Famously, Truman fired MacArthur in a most unceremonious and humiliating fashion. MacArthur suddenly became the most popular man in America, at Truman’s expense. Speaking before a joint session of Congress he said that, “Old soldiers never die. They just fade away.” MacArthur had no intention of fading away, but his ambitions were thwarted when another WW II General, Dwight D. Eisenhower, became the first Republican President since Herbert Hoover.

Truman’s firing of MacArthur still sparks intense controversy. Many wondered how it was even possible that a mediocrity like Truman, that haberdasher from Missouri, a creature of Crime Lord Tom Pendergast, could deprive America of a unique national treasure such as Douglas MacArthur?! Such a travesty boggled the minds of many Americans.

Yet, Truman was correct. Not because his fears were beyond reproach. Not because his personal biography eclipsed MacArthur’s. Truman was correct because he was the elected President of the United States, the Commander-in-Chief, the man entrusted by the American voter with our Republic’s leadership for his terms of office.

It was Harry S. Truman’s call to make. He really was a remarkably impressive fellow who saved the world from Soviet conquest. His judgment needed to prevail. Civilian control over the military is indispensable to our ongoing freedom.

We citizens entrust the President with a unique legal and moral authority. He commands the Executive Branch. No General, no matter how accomplished, has any right to say anything other than, “Yes Sir!” or “I Resign!” to a Presidential order.

This is equally true of the Executive Branch Employees who lead and staff our Federal Intelligence and Law Enforcement Agencies. As MacArthur before them, they might have unique perspectives due to their unparalleled access to data and command over covert operations. At their best, these sentinels have guarded our Republic from enemies in the shadows for eighty years. At their worst, they have intruded themselves into American domestic politics as if we were a Third World Banana Republic.

In no way can these expert manipulators be permitted to operate unchecked. They are not an independent power unto themselves, and should never be permitted to be. If they cannot accept the bridle of civilian control, they should be dismissed en masse and maybe imprisoned for their overreach. The entire CIA and FBI organizations must either be purged and reformed, or scrapped.
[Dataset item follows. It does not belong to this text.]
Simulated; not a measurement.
{"what": "The passage of one Y atom through monolayer 1H-MoS₂ with a vacancy of one Mo and three of its S neighbours (cut from the upper face).", "series": ["Metals through monolayer 1H-MoS₂ with a vacancy of one Mo and three of its S neighbours (cut from the upper face) (the metal changes)", "Y through openings in monolayer 1H-MoS₂ (the opening changes)"], "method": "Plane-wave PAW DFT in our DFT code, with a smooth cutoff about 450 eV, Gaussian smearing of 0.01 eV, a dipole correction and a search for lower electronic states at each minimum and top. Structures, and every value that names no other method, are from r²SCAN+rVV10 on Γ alone, at its own lattice constant. The values of HSE06+rVV10, rev-vdW-DF2, RPBE are single points at those structures, and not their own minima or saddles. HSE06's rVV10 has our DFT code's own fitted damping. RPBE has no dispersion. Each value under energies includes the change that r²SCAN+rVV10 gave on a Γ-centred 3×3 k-mesh. The periodic cell is neutral, with one guest, and the sheet free-standing, with no substrate, metal film or field. Energies are static, with no zero-point or thermal terms, and with collinear spin and no spin–orbit coupling.", "search": "The learned potential PET-MAD-S 1.6 proposed the structures: it dropped the atom on up to ten spots of each face (or of one, where they're alike) and put it at 16 random places in the sheet, all within 2.4 Å of the defect's middle, and relaxed 12 ways through, of which 1 had its minima relaxed in DFT. The minima and tops given here were then relaxed in r²SCAN+rVV10, with every atom free and the cell fixed, the tops by a climbing elastic band. The atom was also dropped into the widest channel, and straight over the potential's best landing, in r²SCAN+rVV10 itself. The path is the lowest over all those hops, which may be joined through copies by symmetry. Hops that looked far lower than the highest weren't climbed. No path was tried on which the atom stays behind in place of one of the sheet's, so a lower route may exist.", "lab_check": "The barriers are unchecked, as we found no measured one for a metal's passage through a known opening. Against related measurements, mostly on supported sheets or bulk crystals, r²SCAN+rVV10 missed two of our marks. Taking a top under the free atom's energy plus 0.3 eV as passable, it gave 4 of 5 reported outcomes (3 of them inferred with DFT's help), but not the only one that was blocked, Au at bilayer silica. For K on graphene it gave a binding 46% (0.46 eV) stronger, and a height just over 7% lower, than those on graphite, against marks of 25% and 7%. It met our marks on 6 bond lengths in graphene's holes (1.2% off on average; 4 are EXAFS fits of N-doped carbon powders) and on adatoms' sites and magnetism (5 of 6 right, but not Co's site).", "known_errors": "The search can miss a lower path or minimum. A second one, with other random starts and twice the effort, moved 5 of 58 random cases' barriers by over 0.1 eV: one down by 0.4 eV (53%), and four up by 8 to 14%. Another learned potential led DFT to a barrier over 0.1 eV lower in 2 of 27 (by 4 to 5%), and to such a deeper minimum in 1 of 28 (by 7% of its binding). Cells about twice as large moved 10 barriers by 0.05 eV on average (1.5% of their mean, but 45% of the smallest), and their binding energies by up to 7%, though the cases that depend most on the k-mesh weren't among them. In 4 cases VASP, on the same structures, differed by up to 0.02 eV in the barrier (at most 8%) and up to 0.13 eV in the binding energy (29% of that one).", "definitions": "A minimum counts if the guest has pulled none of the sheet's atoms from its place and lies within 3.2 Å of the defect's axis, or else only where no other was found. A landing is the lowest such one that an atom dropped from that side relaxed into, which can lie within the sheet, or at which the proposed paths stopped at over 2.1 Å from the middle on that side, if the way from there has the same top. A barrier is the path's top over that landing, so it leaves out the energy to get away again afterwards. The binding energy is the free atom's and the empty sheet's, less that of the deepest minimum that counts, which needn't lie on the path. A height is over the sheet's middle plane, as that lies about the atom. The solid metal is hcp Y.", "empty_sheet": {"cell": "Mo26S51", "unstrained_lattice_constant_A": 3.172, "faces_are_alike": false, "widest_straight_channel_radius_to_the_nuclei_A": 1.73, "cell_moment_muB": {"r²SCAN+rVV10": 0.0, "HSE06+rVV10": 0.0, "rev-vdW-DF2": 0.0, "RPBE": 0.0}, "highest_filled_and_lowest_empty_level_from_the_upper_vacuum_eV": {"r²SCAN+rVV10": [-5.88, -4.88], "HSE06+rVV10": [-6.18, -4.74]}, "about": "This is the lowest form that was found from starts near the plain cut. One whose atoms have hopped to other sites could be lower.", "largest_move_as_the_opening_relaxed_A": 2.43, "rebuilt": "Its lowest form that was found, which is used here, has moved one S from a height of -1.6 to 0.8 Å."}, "free_atom_moment_muB": {"r²SCAN+rVV10": 1.0, "HSE06+rVV10": 1.0, "rev-vdW-DF2": 1.0, "RPBE": 1.0}, "outcome": "In r²SCAN+rVV10 the cell's moment is 1 μB at the upper landing and 3 at the top, so the barrier assumes that the spin changes freely on the way. In r²SCAN+rVV10 the opening holds the atom 4.1 eV more tightly than the perfect sheet does, so getting away costs more than passing.", "energies": {"barrier_from_above_eV": {"r²SCAN+rVV10": 0.69, "HSE06+rVV10": 0.67, "rev-vdW-DF2": 0.73, "RPBE": 0.66}, "barrier_from_below_eV": {"r²SCAN+rVV10": 0.52, "HSE06+rVV10": 0.42, "rev-vdW-DF2": 0.54, "RPBE": 0.54}, "binding_energy_eV": {"r²SCAN+rVV10": 6.76, "HSE06+rVV10": 7.04, "rev-vdW-DF2": 6.54, "RPBE": 5.78}, "top_over_the_free_atom_eV": {"r²SCAN+rVV10": -6.07, "HSE06+rVV10": -6.37, "rev-vdW-DF2": -5.81, "RPBE": -5.12}, "deepest_minimum_over_the_solid_metal_eV": {"r²SCAN+rVV10": -2.43}, "top_over_the_solid_metal_eV": {"r²SCAN+rVV10": -1.74}, "deepest_minimum_over_an_adatom_on_the_perfect_sheet_eV": {"r²SCAN+rVV10": -4.12, "HSE06+rVV10": -4.45, "rev-vdW-DF2": -4.01, "RPBE": -3.99}, "top_over_an_adatom_on_the_perfect_sheet_eV": {"r²SCAN+rVV10": -3.43, "HSE06+rVV10": -3.78, "rev-vdW-DF2": -3.27, "RPBE": -3.33}}, "agreement": {"barrier_from_above": "The 4 functionals span 0.07 eV (10% of r²SCAN+rVV10's value), and agree on the sign.", "binding_energy": "The 4 functionals span 1.26 eV (19% of r²SCAN+rVV10's value), and agree on the sign.", "top_over_the_free_atom": "The 4 functionals span 1.25 eV (21% of r²SCAN+rVV10's value), and agree on the sign."}, "rates": {"about": "log₁₀ of the passages a second of an atom at the upper landing, by Arrhenius's law with an assumed, and not calculated, attempt frequency of 10¹³ per second. It leaves out getting away on the far side, and the atom's leaving by easier ways.", "at_100_C": {"r²SCAN+rVV10": 3.7, "HSE06+rVV10": 4.0, "rev-vdW-DF2": 3.1, "RPBE": 4.1, "spread_in_decades": 0.9}, "at_400_C": {"r²SCAN+rVV10": 7.8, "HSE06+rVV10": 8.0, "rev-vdW-DF2": 7.5, "RPBE": 8.1, "spread_in_decades": 0.5}}, "landing_from_above": {"height_A": 0.75, "nearest_neighbours_A": {"S": [2.54, 2.72, 2.77, 2.92], "Mo": [2.96, 3.08, 3.26, 3.51, 3.64]}, "guest_hirshfeld_moment_muB": 0.11, "guest_bader_charge_e": 1.72, "largest_move_of_a_sheet_atom_A": 0.99, "cell_moment_muB": {"r²SCAN+rVV10": 1.0, "HSE06+rVV10": 1.0, "rev-vdW-DF2": 1.0, "RPBE": 1.0}, "highest_filled_and_lowest_empty_level_from_the_upper_vacuum_eV": {"r²SCAN+rVV10": [-5.55, -5.18], "HSE06+rVV10": [-5.9, -5.13]}}, "landing_from_below": {"height_A": -1.55, "nearest_neighbours_A": {"S": [2.52, 2.52, 2.72], "Mo": [2.99, 3.0, 3.52, 3.56]}, "guest_hirshfeld_moment_muB": 0.02, "guest_bader_charge_e": 1.76, "largest_move_of_a_sheet_atom_A": 0.76, "cell_moment_muB": {"r²SCAN+rVV10": 1.0, "HSE06+rVV10": 1.0, "rev-vdW-DF2": 1.0, "RPBE": 1.0}, "highest_filled_and_lowest_empty_level_from_the_upper_vacuum_eV": {"r²SCAN+rVV10": [-5.72, -5.33], "HSE06+rVV10": [-6.0, -5.24]}}, "top_of_the_path": {"height_A": 0.41, "nearest_neighbours_A": {"S": [2.51, 2.51, 2.64], "Mo": [3.16, 3.16, 3.3, 3.3, 3.35, 3.35]}, "guest_hirshfeld_moment_muB": 0.33, "guest_bader_charge_e": 1.73, "largest_move_of_a_sheet_atom_A": 3.01, "cell_moment_muB": {"r²SCAN+rVV10": 3.0, "HSE06+rVV10": 3.0, "rev-vdW-DF2": 3.0, "RPBE": 3.0}, "highest_filled_and_lowest_empty_level_from_the_upper_vacuum_eV": {"r²SCAN+rVV10": [-5.86, -5.46], "HSE06+rVV10": [-6.16, -5.32]}, "energy_of_bending_the_sheet_alone_eV": 2.29}, "path": {"about": "From above to below, in r²SCAN+rVV10, without the finer mesh. Energies count from the landing from above, and the images' include the smearing's entropy.", "steps": [{"minimum_eV": 0.0, "height_A": 0.75, "nearest_neighbours_A": {"S": [2.54, 2.72, 2.77, 2.92], "Mo": [2.96, 3.08, 3.26, 3.51, 3.64]}}, {"hop": "climbed", "top_eV": 0.63, "images_height_A": [0.75, 0.92, 1.33, 1.42, 1.17], "images_eV": [0.0, 0.32, 0.64, 0.3, 0.19], "images_cell_moment_muB": [1.0, 1.0, 1.0, 1.0, 1.0]}, {"minimum_eV": 0.19, "height_A": 1.17, "nearest_neighbours_A": {"S": [2.52, 2.52, 2.73], "Mo": [2.99, 3.0, 3.52, 3.54]}}, {"hop": "climbed", "top_eV": 0.71, "images_height_A": [1.17, 0.41, -0.12, -0.67, -1.02], "images_eV": [0.19, 0.75, 0.54, 0.18, 0.0], "images_cell_moment_muB": [1.0, 1.0, 1.0, 1.0, 1.0]}, {"minimum_eV": 0.0, "height_A": -1.02, "nearest_neighbours_A": {"S": [2.54, 2.72, 2.76, 2.93], "Mo": [2.96, 3.08, 3.26, 3.5, 3.64]}}, {"hop": "climbed", "top_eV": 0.63, "images_height_A": [-1.02, -1.39, -1.94, -1.87, -1.55], "images_eV": [0.0, 0.33, 0.64, 0.33, 0.19], "images_cell_moment_muB": [1.0, 1.0, 1.0, 1.0, 1.0]}, {"minimum_eV": 0.19, "height_A": -1.55, "nearest_neighbours_A": {"S": [2.52, 2.52, 2.72], "Mo": [2.99, 3.0, 3.52, 3.56]}}], "crosses_this_far_from_the_axis_A": 0.1}, "structures": {"about": "Cartesian positions in Å, from r²SCAN+rVV10, of the guest and of 24 of the sheet's atoms about its way.", "cell": [[14.276, 8.242, 0.0], [-14.276, 8.242, 0.0], [0.0, 0.0, 17.0]], "empty": ["Mo 3.17 0.05 -0.02", "S 4.70 -0.86 1.54", "S 4.72 -0.91 -1.57", "S -3.02 1.74 1.44", "S -3.20 1.85 -1.69", "S 1.18 -0.68 0.83", "Mo -1.60 2.76 -0.19", "S 0.07 1.60 -1.20", "S -1.56 4.50 1.46", "Mo 1.65 2.79 -0.08", "S 3.13 1.86 1.53", "S 3.20 1.80 -1.61", "Mo -1.59 -2.82 -0.08", "S -0.04 -3.64 1.53", "S 0.04 -3.67 -1.61", "Mo 1.54 -2.77 -0.02", "S 3.09 -3.64 1.54", "S 3.15 -3.63 -1.57", "S -3.16 -3.64 1.51", "S -3.14 -3.70 -1.62", "S -4.68 -0.89 1.46", "S -4.79 -0.90 -1.66", "Mo -3.19 0.00 -0.19", "S -1.35 -0.86 -1.20"], "landing_from_above": ["Y -0.50 0.13 0.83", "Mo 3.20 -0.03 0.11", "S 4.80 -0.89 1.61", "S 4.69 -0.94 -1.52", "S -2.91 1.67 1.43", "S -3.18 1.85 -1.74", "S 1.65 -0.94 1.65", "Mo -1.56 2.83 -0.21", "S 0.06 1.67 -1.39", "S -1.55 4.55 1.44", "Mo 1.57 2.82 -0.09", "S 3.08 1.89 1.54", "S 3.15 1.72 -1.54", "Mo -1.64 -2.78 -0.08", "S -0.08 -3.62 1.56", "S 0.08 -3.59 -1.54", "Mo 1.62 -2.74 0.11", "S 3.16 -3.70 1.62", "S 3.15 -3.58 -1.51", "S -3.21 -3.62 1.49", "S -3.17 -3.69 -1.66", "S -4.71 -0.92 1.41", "S -4.84 -0.94 -1.74", "Mo -3.25 -0.04 -0.25", "S -1.48 -0.92 -1.48"], "landing_from_below": ["Y 0.66 -0.40 -1.48", "Mo 3.22 -0.03 0.04", "S 4.74 -0.88 1.64", "S 4.76 -0.97 -1.51", "S -2.98 1.71 1.40", "S -3.24 1.87 -1.71", "S 1.26 -0.72 1.15", "Mo -1.60 2.76 -0.23", "S 0.00 2.01 -1.78", "S -1.53 4.48 1.45", "Mo 1.58 2.78 -0.20", "S 3.06 1.87 1.49", "S 3.17 1.71 -1.64", "Mo -1.63 -2.75 -0.21", "S -0.10 -3.58 1.49", "S 0.10 -3.60 -1.63", "Mo 1.63 -2.77 0.05", "S 3.14 -3.67 1.64", "S 3.22 -3.64 -1.50", "S -3.13 -3.58 1.45", "S -3.19 -3.73 -1.67", "S -4.64 -0.92 1.44", "S -4.84 -0.90 -1.68", "Mo -3.19 -0.01 -0.24", "S -1.76 -1.01 -1.82"], "top_of_the_path": ["Y -0.13 -0.08 0.53", "Mo 3.20 -0.03 0.16", "S 4.86 -0.92 1.58", "S 4.64 -0.91 -1.54", "S -3.17 1.73 1.46", "S -3.07 1.89 -1.63", "S 1.80 -1.11 1.77", "Mo -1.60 2.84 0.05", "S -0.06 2.11 1.77", "S -1.66 4.66 1.55", "Mo 1.57 2.79 0.16", "S 3.23 1.86 1.63", "S 2.95 1.70 -1.47", "Mo -1.62 -2.76 -0.21", "S -0.09 -3.61 1.46", "S 0.10 -3.60 -1.63", "Mo 1.66 -2.80 0.05", "S 3.20 -3.77 1.55", "S 3.17 -3.62 -1.59", "S -3.19 -3.61 1.37", "S -3.15 -3.69 -1.77", "S -4.72 -0.95 1.37", "S -4.77 -0.88 -1.77", "Mo -3.20 -0.03 -0.21", "S -1.48 -0.85 -1.60"]}, "run_times": ["relaxation with r²SCAN+rVV10 in our DFT code (3 atoms): 6 s on 8 vCPUs (AMD EPYC).", "starting structures, relaxed by the learned potential PET-MAD-S 1.6 (77 atoms): 66 s on 4 vCPUs (AMD EPYC).", "r²SCAN+rVV10 relaxations in our DFT code, with searches for lower electronic states, 35 runs (77 to 78 atoms): 94 to 2,593 s each on 16 vCPUs (AMD EPYC, Intel Xeon).", "a search for resting places and paths, by the learned potential PET-MAD-S 1.6 (78 atoms): 1,084 s on 8 vCPUs (AMD EPYC).", "r²SCAN+rVV10 climbing elastic band in our DFT code, with a search for lower electronic states at its top, 3 runs (78 atoms): 1,050 to 3,011 s each on 16 vCPUs (AMD EPYC, Intel Xeon).", "single points in our DFT code, with searches for lower electronic states, by r²SCAN+rVV10, rev-vdW-DF2, RPBE, 5 runs (1 to 78 atoms): 77 to 1,878 s each on 16 vCPUs (AMD EPYC, Intel Xeon).", "HSE06+rVV10 single point in our DFT code, started from r²SCAN+rVV10's, with searches for lower electronic states, 3 runs (78 atoms): 4,090 to 7,045 s each on 16 vCPUs (Intel Xeon).", "single points in our DFT code, with searches for lower electronic states, by r²SCAN+rVV10 (77 atoms): 235 s on 16 vCPUs (AMD EPYC).", "HSE06+rVV10 single point in our DFT code, started from r²SCAN+rVV10's, with searches for lower electronic states, 2 runs (1 to 77 atoms): 18 to 110 s each on one H200.", "r²SCAN+rVV10 relaxation of the solid metal in our DFT code (2 atoms): 39 s on 8 vCPUs (AMD EPYC)."]}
[-7.084, 3.708, 14.824], [-4.311, 4.593, 16.498], [1.246, 6.159, 16.398], [0.749, 2.89, 16.621], [-1.509, 8.686, 16.274], [-4.614, 6.926, 17.142], [0.786, 8.48, 16.862], [-2.511, 10.893, 16.988], [-0.808, 5.008, 16.99], [-4.959, 9.296, 17.605], [-2.799, 3.85, 17.641], [-2.272, 7.184, 17.444], [0.053, 1.307, 17.688], [-4.874, 5.998, 19.361], [0.666, 8.196, 19.124], [0.064, 4.799, 19.29], [-2.103, 10.203, 19.121], [-3.527, 4.037, 19.846], [2.008, 6.06, 19.763], [0.381, 1.952, 19.819], [-1.813, 7.881, 19.818], [-4.173, 7.486, 20.525], [-2.312, 2.009, 20.218], [-1.399, 5.505, 20.503], [-3.621, 10.969, 20.224], [-4.437, 4.125, 22.004], [1.454, 6.573, 22.094], [0.759, 2.67, 21.934], [-1.506, 8.687, 22.146], [-4.575, 6.569, 22.599], [1.337, 8.917, 22.408], [-2.747, 10.666, 22.422], [-0.598, 5.558, 22.663], [-4.716, 9.638, 23.267], [-3.067, 3.278, 23.32], [-2.276, 7.112, 23.225], [-0.041, 1.161, 23.026]]}}], "notes_on_the_results": {"notes": ["at electron barriers under 0.11 eV the Fermi level is inside r²SCAN's own conduction band, whose electrons may hold the barrier up", "in all of its cells the two crystals have mixed, so the interface isn't abrupt: the barrier there is that of the mixed layer found, and not of the contact's own crystal and face, and the interface energy includes the heat of that reaction, as far as this thin cell and short search let it go", "the search could add or remove atoms at the chemical potentials given, as if from a reservoir, and the interface energy includes what that gained; had the two crystals been their only source, with pure elements left over, the same cells would give −0.12 J/m², or less if those elements reacted in turn"]}, "run_times": ["structure search with the learned potential PET-MAD, 4 runs (121 to 182 atoms): 426 to 971 s each on 16 vCPUs (AMD EPYC, Intel Xeon).", "r²SCAN relaxation in our DFT code, 2 runs (155 to 182 atoms): 88 to 316 s each on 16 vCPUs (AMD EPYC).", "r²SCAN single point in our DFT code (182 atoms): 904 s on 16 vCPUs (AMD EPYC).", "r²SCAN single point in our DFT code (155 atoms): 197 s on 16 vCPUs (AMD EPYC)."]}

Regaining control over our Federal espionage and law enforcement agencies is the most dangerous challenge that President Trump has undertaken. It is a battle that he cannot be allowed to lose. Either the American voter’s choice as Chief Executive will preside over the Executive Branch of the Federal Government of the United States, or an unelected cabal will rule from the shadows, unchecked.

The evidence of restored civilian control will be a full and unrestricted release of all information on UFOs, Epstein, Diddy, JFK, MLK, and RFK. At this point, no secrets that these officials may be hiding can be more dangerous to our Republic than the preservation of such secrecy against the orders of the elected President and the expressed will of the American people.

Either way this turns out, we citizens will learn difficult truths.